An international system for categorizing the figurative (design) elements of trademarks into hierarchical codes for search and retrieval.
The Vienna Classification is an international system used to categorize the figurative (visual/design) elements of trademarks. Established by the Vienna Agreement of 1973 and maintained by WIPO, it provides a standardized hierarchical coding system that allows trademark offices and searchers to identify and retrieve marks based on their visual features — such as animals, geometric shapes, celestial bodies, or human figures — regardless of the words or text that may accompany them.
The classification is organized into three levels: categories, divisions, and sections. For example, Category 3 covers "Animals," Division 3.1 covers "Quadrupeds," and Section 3.1.1 covers "Lions, tigers, panthers, leopards, and similar large cats." This hierarchical structure allows for both broad and precise searches. A search at the category level retrieves all marks containing any type of animal, while a search at the section level narrows results to marks featuring specific animal types.
The Vienna Classification currently contains 29 categories, encompassing everything from celestial bodies and human beings to buildings, textiles, and abstract geometric shapes.
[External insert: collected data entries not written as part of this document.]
Estimates, from a fitted model

Table. ML-estimated Debye θ [kelvin].
Lu0.83Er0.17MnSi is 342
Ni2O4Ti is 581
ScNbZr0.25Ti0.75N3 is 724
Co2Fe0.41Cr0.59Si is 495
O4PbSb2 is 197
SrAs2Ir2 (space group I4/mmm) is 201
Lu0.79Sc0.21MnSi (space group Pnma) is 360
Ag2SrI4 is 112
NdCu4Ag is 265
ZrP1.3S0.7 is 444
YTa2GeC is 334
Sb14Ir3 is 247
CoNiSiV is 391
ErPd2Se is 200
CaMg1.98Zn0.02As2 is 365
Ge10N11 is 497
NbReO0.94Se0.06 is 366
GePd3 is 297
Sr2B0.9Bi0.1Cu3O6.85 (space group Pmmm) is 392
K3S6SbZn2 is 224
Na2TiAg2S4 is 231
Ni2O7Os2 is 469
Si0.05Ge0.95O2 is 424
F6Te is 179
Sr9Ti3Cu3Rh3O19 is 395
NiS1.6Se0.4 is 383
As6Cu2Ni4Sr3 is 255
CuO4YbZn2 is 352
Dy6S11Ti is 303
Ca3(B3Ru4)2 is 414
Ta0.37Hf0.63 is 154
Nb2Pt is 319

A fitted model's guesses for materials that may not exist

Calculations on F6Fe3KO6S2 (P-3m1) (temperature: 300 K) with ML-r2SCAN+U yield a lattice thermal conductivity (c) of 0.5 W/(m K).

Calculations on Ba3LaGaS6 (Cmm2) (at 300 K) with ML-r2SCAN+rVV10 yield a lattice thermal conductivity (c) of 1.6 W/(m K).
Al3VO6 (Pna21), (010) surface / ML-r2SCAN / surface formation energy: 1.73 J/m^2
BiOI monolayer/Cd(101̄0) interface / ML-r²SCAN+rVV10 / unrelaxed work of separation W_sep: 0.30 J/m^2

| crystal | theory | remark | energy of formation per atom [eV atom⁻¹] |
|---|---|---|---|
| amorphous Se0.75Sb0.14Ge0.11 | ML-r²SCAN+D3 | a learned potential made the glass | -0.1 |
| amorphous Si22S72Te6 | ML-r²SCAN+D3 | a learned potential made the glass | -0.4 |
| amorphous Ge0.84Y0.09Sc0.07O1.92 | ML-DFT (r2SCAN) | a learned potential made the glass | -2.3 |
| amorphous Si66Sc21Ti13 oxynitride with 19% N | ML-DFT (r2SCAN) | a learned potential made the glass | -2.7 |
| amorphous aluminum silicon lanthanum oxynitride (Si/(Al+Si+La) = 0.28, La/(Al+Si+La) = 0.25, N/(N+O) = 0.34) | ML-DFT (r2SCAN) | a learned potential made the glass | -2.6 |
| amorphous As21Se48S31 | ML-r²SCAN+D3 | a learned potential made the glass | 0.0 |
| amorphous Te0.85Sb0.1Si0.05 | ML-r²SCAN+D3 | a learned potential made the glass | 0.1 |
| amorphous S0.74Ge0.17Sb0.09 | ML-r²SCAN+D3 | a learned potential made the glass | -0.2 |
| amorphous La64Si31Sc5 oxide | ML-DFT (r2SCAN) | a learned potential made the glass | -3.5 |
| amorphous Te0.38Se0.25Ge0.22Si0.15 | ML-r²SCAN+D3 | a learned potential made the glass | -0.1 |
| amorphous Se0.48As0.28Ga0.24 | ML-r²SCAN+D3 | a learned potential made the glass | -0.3 |
| amorphous S0.67Ga0.33 | ML-r²SCAN+D3 | a learned potential made the glass | -0.5 |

CdS(10-10) with a Sc2Pt overlayer
functional: ML-r2SCAN with HSE06 band edges
remark: this method failed a lab check
ΦBn: -0.06 eV

PdS2O5 (space group C2/c), N_O
functional: ML-HSE06
remark: further charges may be stable
ε(0/−1) − Ev: 1.66 eV

melt-quenched amorphous Si0.31Al0.28P0.28Zr0.13Ox
functional: ML-r2SCAN+rVV10
remark: a learned potential made the glass
modulus of elasticity: 72 GPa

P212121 GeF2(011) on Fm-3m ZrO2(110)
functional: ML-r2SCAN+rVV10 with HSE06 band edges
valence band discontinuity ΔEv (positive if higher in the film): 1.02 eV

Sr16NdY7Ga8S40 (space group Cmc21)
functional: ML-HSE06
remark: 4f levels left out
predicted band gap: 2.96 eV

amorphous Al68Zr25In7 oxynitride with 50% N
functional: ML-r2SCAN+rVV10
remark: a learned potential made the glass
modulus of elasticity: 166 GPa

CdBe3S4 (space group R3m), migration of the cadmium interstitial, ion charge: 2, path: the easiest
functional: ML-HSE06 on a learned potential's paths
migration energy: 0.41 eV

K2HfSe2F18 (space group P-3m1)
functional: ML-r2SCAN
valence-band hole effective mass: 18.9 m₀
72.6TiO2·27.4La2O3 glass / ML-r2SCAN+rVV10 (remark: a learned potential made the glass) / Young's modulus 98 GPa
48.5SiO2·27.8ZrO2·20.6CaO·3.1Ta2O5 glass / ML-r2SCAN+rVV10 (remark: a learned potential made the glass) / Young's modulus 82 GPa
Mo65Ta4B18P13 glass / ML-r2SCAN meta-GGA (remark: a learned potential made the glass; the modulus is about 15% above a fully relaxed glass's) / Young's modulus 215 GPa
Sb26Se29S45 glass / ML-r2SCAN+rVV10 (remark: a learned potential made the glass) / Young's modulus 17.9 GPa
amorphous In57Hf43 oxide / ML-r2SCAN+rVV10 (remark: a learned potential made the glass) / Young's modulus 121 GPa
amorphous Co57Nb27Hf16 / ML-r2SCAN meta-GGA (remark: a learned potential made the glass; the modulus is about 15% above a fully relaxed glass's) / Young's modulus 132 GPa
47.7ZrO2·38.6TiO2·13.6La2O3 glass / ML-r2SCAN+rVV10 (remark: a learned potential made the glass) / Young's modulus 114 GPa
33.1Ta2O5·46.2BaO·20.8Ga2O3 glass / ML-r2SCAN+rVV10 (remark: a learned potential made the glass) / Young's modulus 66 GPa
Ga7Ge18Sb56S19 glass / ML-r2SCAN+rVV10 (remark: a learned potential made the glass) / Young's modulus 36.4 GPa
53.8ZnO·22.1Ga2O3·15.9In2O3·8.3SnO2 glass / ML-r2SCAN+rVV10 (remark: a learned potential made the glass) / Young's modulus 104 GPa
amorphous Sb27As30Te43 / ML-r2SCAN+rVV10 (remark: a learned potential made the glass) / Young's modulus 22.7 GPa
Si66C22H12 glass (density 1.996 g/cm³) / ML-r2SCAN+rVV10 (remark: a learned potential made the glass) / Young's modulus 90 GPa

Within ML-r2SCAN + spin-orbit coupling, Tl$_{8}$SiB$_{2}$As$_{2}$O$_{12}$ (R3, no. 146) is found to have a conduction spin splitting coefficient α of 0.2110 eV Å.

Within ML-r2SCAN + spin-orbit coupling, YHf$_{2}$F$_{11}$ (Ibam, no. 72) is found to have a conduction spin splitting coefficient α of 0.0000 eV Å.

Within ML-r2SCAN + spin-orbit coupling, Cu$_{2}$CaGeSe$_{4}$ (I$\bar{4}$, no. 82) is found to have a conduction spin splitting coefficient α of 0.0964 eV Å.

B13H10N4In (C2/c) was studied in ML-r2SCAN + spin-orbit coupling, where its conduction spin splitting coefficient α equals 0.0000 eV Å.

Within ML-r2SCAN + spin-orbit coupling, C13H13ClN2O (P-1) is found to have a conduction spin splitting coefficient α of 0.0000 eV Å.

Within ML-r2SCAN + spin-orbit coupling, B$_{18}$H$_{18}$Bi$_{2}$Br$_{6}$S$_{4}$ (P$\bar{1}$, no. 2) is found to have a conduction spin splitting coefficient α of 0.0000 eV Å.

Ag$_{2}$CdSnSe$_{3}$S (Pc, no. 7) was studied in ML-r2SCAN + spin-orbit coupling, where its conduction spin splitting coefficient α equals 0.2939 eV Å.

Within ML-r2SCAN + spin-orbit coupling, Fr4I3Cl (Cmmm) is found to have a conduction spin splitting coefficient α of 0.0000 eV Å.

Within ML-r2SCAN + spin-orbit coupling, C12H28Cl12Li6N4Pb (R-3) is found to have a conduction spin splitting coefficient α of 0.0000 eV Å.

NbKOF2 (P21/m) was studied in ML-r2SCAN + spin-orbit coupling, where its conduction spin splitting coefficient α equals 0.0000 eV Å.

Cs$_{3}$Rb$_{2}$Ca$_{3}$Zn$_{5}$Cl$_{21}$ (C2/c, no. 15) was studied in ML-r2SCAN + spin-orbit coupling, where its conduction spin splitting coefficient α equals 0.0000 eV Å.

Within ML-r2SCAN + spin-orbit coupling, Ba$_{2}$Cd$_{5}$Ga$_{4}$Te$_{8}$Se$_{5}$ (Cm, no. 8) is found to have a conduction spin splitting coefficient α of 0.2464 eV Å.

Within ML-r2SCAN + spin-orbit coupling, C$_{8}$H$_{12}$CdBr$_{8}$O$_{4}$ (P2$_{1}$/c, no. 14) is found to have a conduction spin splitting coefficient α of 0.0000 eV Å.

Within ML-r2SCAN + spin-orbit coupling, NaAgC$_{2}$ (P4/mmm, no. 123) is found to have a conduction spin splitting coefficient α of 0.0000 eV Å.

Within ML-r2SCAN + spin-orbit coupling, CsYMgSe$_{3}$ (Cmcm, no. 63) is found to have a conduction spin splitting coefficient α of 0.0000 eV Å.

Within ML-r2SCAN + spin-orbit coupling, CsAg(BrO$_{3}$)$_{2}$ (P2$_{1}$/c, no. 14) is found to have a conduction spin splitting coefficient α of 0.0000 eV Å.

CsEuSn$_{2}$F$_{8}$ (P$\bar{1}$, no. 2) was studied in ML-r2SCAN + spin-orbit coupling, where its conduction spin splitting coefficient α equals 0.0000 eV Å.

Within ML-r2SCAN + spin-orbit coupling, P$_{22}$F$_{30}$FeO$_{4}$ (P$\bar{1}$, no. 2) is found to have a conduction spin splitting coefficient α of 0.0000 eV Å.

NaCd4Ti5O14(OH) (P-1) was studied in ML-r2SCAN + spin-orbit coupling, where its conduction spin splitting coefficient α equals 0.0000 eV Å.

Within ML-r2SCAN + spin-orbit coupling, Na$_{3}$BrCl$_{2}$ (P$\bar{3}$m1, no. 164) is found to have a conduction spin splitting coefficient α of 0.0000 eV Å.

Within ML-r2SCAN + spin-orbit coupling, cubic Ag2OsI6 (Fm-3m, No. 225) is found to have a conduction spin splitting coefficient α of 0.0000 eV Å.

Within ML-r2SCAN + spin-orbit coupling, S5H18Mo9Sb (P-1) is found to have a conduction spin splitting coefficient α of 0.0000 eV Å.

K$_{3}$CaHAs$_{2}$O$_{8}$ (C2/m, no. 12) was studied in ML-r2SCAN + spin-orbit coupling, where its conduction spin splitting coefficient α equals 0.0000 eV Å.

Na$_{2}$ZnGeSe$_{4}$ (P2/m, no. 10) was studied in ML-r2SCAN + spin-orbit coupling, where its conduction spin splitting coefficient α equals 0.0000 eV Å.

Estimates, from a fitted model

Columns: ML-estimated thermal conductivity [W/(cm K)]; ML-estimated volume per atom [Å³]; ML-estimated Debye temperature θ_D [K]
Co2VSe4: 0.0173 17.58 250
CdS0.86Se0.14: 0.0500 25.2 210
chalcopyrite BeP2Si: 0.61 16.52 660
NaTe2F13: 0.0121 14.80 210
CoV2S4: 0.0358 15.94 390
Ca1.004Mg0.982Fe0.0104Zn0.0006Mn0.003C2O6: 0.056 10.60 580
P0.5N0.5: 0.480 13.00 530
DyNbSe4: 0.0133 24.1 220
RbYF4: 0.0252 16.74 310
Gd3FeO6: 0.0356 13.84 400
Y3Si2S6ClO2: 0.0149 20.2 330
Sc1.5Yb0.5Si2O7 (C2/m): 0.052 11.87 610
NaLuTe2O8: 0.0304 12.31 370
CdAl2SnSe6: 0.0102 26.7 210
KGa2AgSe4 (I-42d): 0.0075 26.4 180
GaN0.3As0.7: 0.099 18.80 380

# Surrogate-model predictions for possibly hypothetical materials

According to ML-r²SCAN+rVV10, amorphous Ni66H34 (at.%, 2.074 g/cc) (remark: a learned potential made the glass) has a Young's modulus of elasticity of 125 GPa.
According to ML-r²SCAN+rVV10, amorphous B0.56Si0.44O1.52N0.13 (remark: a learned potential made the glass) has a Young's modulus of elasticity of 44.0 GPa.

tetragonal Hf4CuP (P4/mcc, #124), (101) slab / ML-r2SCAN+rVV10 / work function φ 3.7 eV
tetragonal MgNi2Ga2 (I4/mmm, #139), (103) slab / ML-r2SCAN meta-GGA / work function φ 4.3 eV
tetragonal Ba3SrLa3Mg8Sc (P4/mmm, #123), (201) slab / ML-r2SCAN meta-GGA / work function φ 2.8 eV
hexagonal FrSc4Zr3N8 (P-6m2, #187), (20-21) slab / ML-r2SCAN+rVV10 / work function φ 2.5 eV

ZrTa in P4/nmm; ML-r²SCAN; density of states at the Fermi energy including spin-orbit interaction: 1.3 per eV per atom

It is updated periodically to reflect new design trends and ensure that emerging visual elements can be properly categorized. Most major trademark offices — including the EUIPO, WIPO, and many national offices — assign Vienna codes to figurative marks during the examination process, making these codes a powerful tool for design-based trademark searching.
Why It Matters
Many trademarks consist entirely or partially of design elements — logos, symbols, and stylized graphics. Searching for these marks using text-based queries alone is insufficient because two logos can be visually similar without sharing any textual elements. The Vienna Classification solves this problem by translating visual content into searchable codes.
For brand owners, this means that a clearance search for a new logo must include Vienna code-based searches to uncover potentially conflicting figurative marks. Failing to search by design elements can leave significant gaps in a clearance analysis, exposing the brand to opposition or infringement claims from owners of visually similar logos. This is particularly important in industries where logos are the primary brand identifier, such as fashion, food and beverage, and sports.
How Signa Helps
Signa's search API supports queries by Vienna Classification codes, enabling developers to build comprehensive logo search tools. By passing one or more Vienna codes to the search endpoint, users can retrieve all trademarks containing specific design elements across multiple jurisdictions simultaneously. Signa returns results with the assigned Vienna codes for each mark, making it straightforward to compare the figurative elements of existing registrations against a proposed design.
Signa also supports image-based trademark search, which complements Vienna code searching. While the Vienna Classification provides a structured, code-based approach, image search uses visual similarity algorithms to surface marks that look alike, even if they have been assigned different codes. Combining both methods delivers the most thorough figurative mark clearance.
Real-World Example
A beverage company is developing a new logo for their energy drink brand that features a stylized lightning bolt striking a mountain. Before finalizing the design, their branding agency uses Signa to search for potentially conflicting marks. They query Vienna code 1.15 (lightning, thunderbolts) combined with 6.3 (mountains, rocks, and volcanoes) across the US, EU, and key Asian markets. The search returns 47 marks containing both design elements, including three in Class 32 (beverages) that feature a lightning bolt overlaying a mountain peak. The visual similarity is strong enough that their trademark attorney recommends modifying the mountain element into an abstract wave shape — a change that dramatically reduces the risk of a design-based opposition while preserving the brand's energetic visual identity.